Preliminary Data: iPad Bests NetBook Speed at Popular Websites

| Analysis

Gomez, a company that specializes in Web performance analysis for clients, has published an initial report showing that for the top 50 most visited web pages, 74 percent of pages loaded faster on iPad than netbooks. The data is preliminary and only covered the period April 1 to 6.

The testing was restricted to users:

  • Located in the U.S. only
  • Connected via broadband connections
  • Using Wi-Fi with iPad and Netbooks

Gomez uses two metrics: 1) Raw performance, that is load time for a page. 2) Perceived performance, called render time or “above-the-fold-time.” That’s the time for all visible objects to fully render.

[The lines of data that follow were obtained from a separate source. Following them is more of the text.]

Monoclinic Rb3GaP2O8 from first principles

This crystal was derived from Na3InP2O8 (C2/m) by replacing In by Ga, then replacing Na by Rb.

We optimised the atoms and lattice with plane-wave r2SCAN in our DFT code, keeping the symmetry. We then ran the hybrid HSE06 (VASP) on the result. For comparison we relaxed it with PBEsol (our DFT code) and the machine-learned potential MACE-MPA-0.

Computing times, on virtual CPUs of a shared AMD EPYC server
Method | k-points | One run
r2SCAN (our DFT code) | 6×6×4 | 68 s on 1 CPU
PBEsol (our DFT code) | 6×6×4 | 49 s on 1 CPU
r2SCAN+D4 (VASP) | 6×6×4 | not given
MGGAC (VASP) | 6×6×4 | not given
r2SCANh (our DFT code) | 4×4×2 | 49 s on 2 CPUs
HSE06 (VASP) | 4×4×2 | not given
HSE06+BSE (VASP) | 5×5×3 | not given
MACE-MPA-0 | n/a | under 1 s on 1 CPU
One run is the wall time to compute the 14-atom cell from scratch, at fixed geometry with those k-points, plus any analysis of its bands, orbitals and charges, which differs between methods. The time of a method with +BSE in its name includes its semilocal bands and screening, but not the run whose gap it borrows.

The formation energy's elemental references include orthorhombic P.

The crystal is monoclinic (C2/m). Its primitive cell in extended XYZ format, in Å:
14
Lattice="4.6241 -2.6483 0.0128 4.6241 2.6483 0.0128 0.0027 0 8.1073" pbc="T T T"
O 1.884 0 3.29
O 7.366 0 4.843
O 2.911 0 0.99
O 6.34 0 7.143
O 5.208 -1.271 5.342
O 4.043 1.271 2.791
O 4.043 -1.271 2.791
O 5.208 1.271 5.342
Rb 0 0 0
Rb 2.924 0 6.295
Rb 6.327 0 1.838
P 3.194 0 2.493
P 6.057 0 5.64
Ga 0.001 0 4.054

At 0 K, r2SCAN finds no imaginary vibration at the zone centre.

Band gap (eV): r2SCAN gives 5.06, HSE06 gives 6.21, PBEsol gives 4.17
Formation energy (eV/atom): r2SCAN gives −2.360, PBEsol gives −2.221, MACE-MPA-0 gives −2.290
Volume per atom (Å³): r2SCAN gives 14.18, PBEsol gives 14.09, MACE-MPA-0 gives 14.86
Mean static permittivity: r2SCAN gives 8.9, PBEsol gives 10.0
Bulk modulus (GPa): PBEsol gives 71, MACE-MPA-0 gives 61
Harmonic-mean electron mass (m_e): r2SCAN gives 0.492, PBEsol gives 0.497
Long-wavelength refractive index: r2SCAN gives 1.65, PBEsol gives 1.72
Shear modulus (GPa): PBEsol gives 34, MACE-MPA-0 gives 32

In r2SCAN the gap is indirect; the valence edge is mainly O p. Excitons were added by the Bethe-Salpeter equation (HSE06+BSE, in VASP), on r2SCAN bands moved rigidly to the gap of HSE06. In tests, such excitons' binding energies lay 10 to 90% above those of published calculations. The ions are held still. In a polar crystal their screening weakens the real binding, at times severalfold if it is well under 1 eV. The equation's k-mesh and limited bands can put its refractive index 5% off, or 10% near the absorption edge. HSE06's gap is often 1 to 3 eV too narrow in a wide-gap crystal, and about 1 eV in a thin film, which puts the excitons too low by as much, and an index up to 15% too high. In HSE06+BSE, the lowest direct exciton's binding energy is 1.14 eV and the mean refractive index at 589 nm is 1.70. The binding energy counts from the smallest direct gap, and that exciton is dark or weak.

Using these standards, Gomez found the following for the top 50 websites visited.

  1. 74% of pages loaded faster on iPad than netbooks.
  2. 62% of pages are perceived to load faster on iPad than netbooks.

Gomez also noted, however, that there are a handful of popular sites that load particularly slowly on iPad, but did not cite them by name.

The company reiterates that this is early data. Also, it should be noted that some popular websites are actively optimizing for iPad which will give the iPad a further advantage on those sites.

These results are encouraging and indicative of the potential of the iPad, its A4 processor, the Webkit engine in Safari, and what HTML5/CSS3 optimization can do. Additional, long term testing should reveal if this trend is maintained.

For more information about how Gomez, the Web performance division of Compuware, operates, see their website.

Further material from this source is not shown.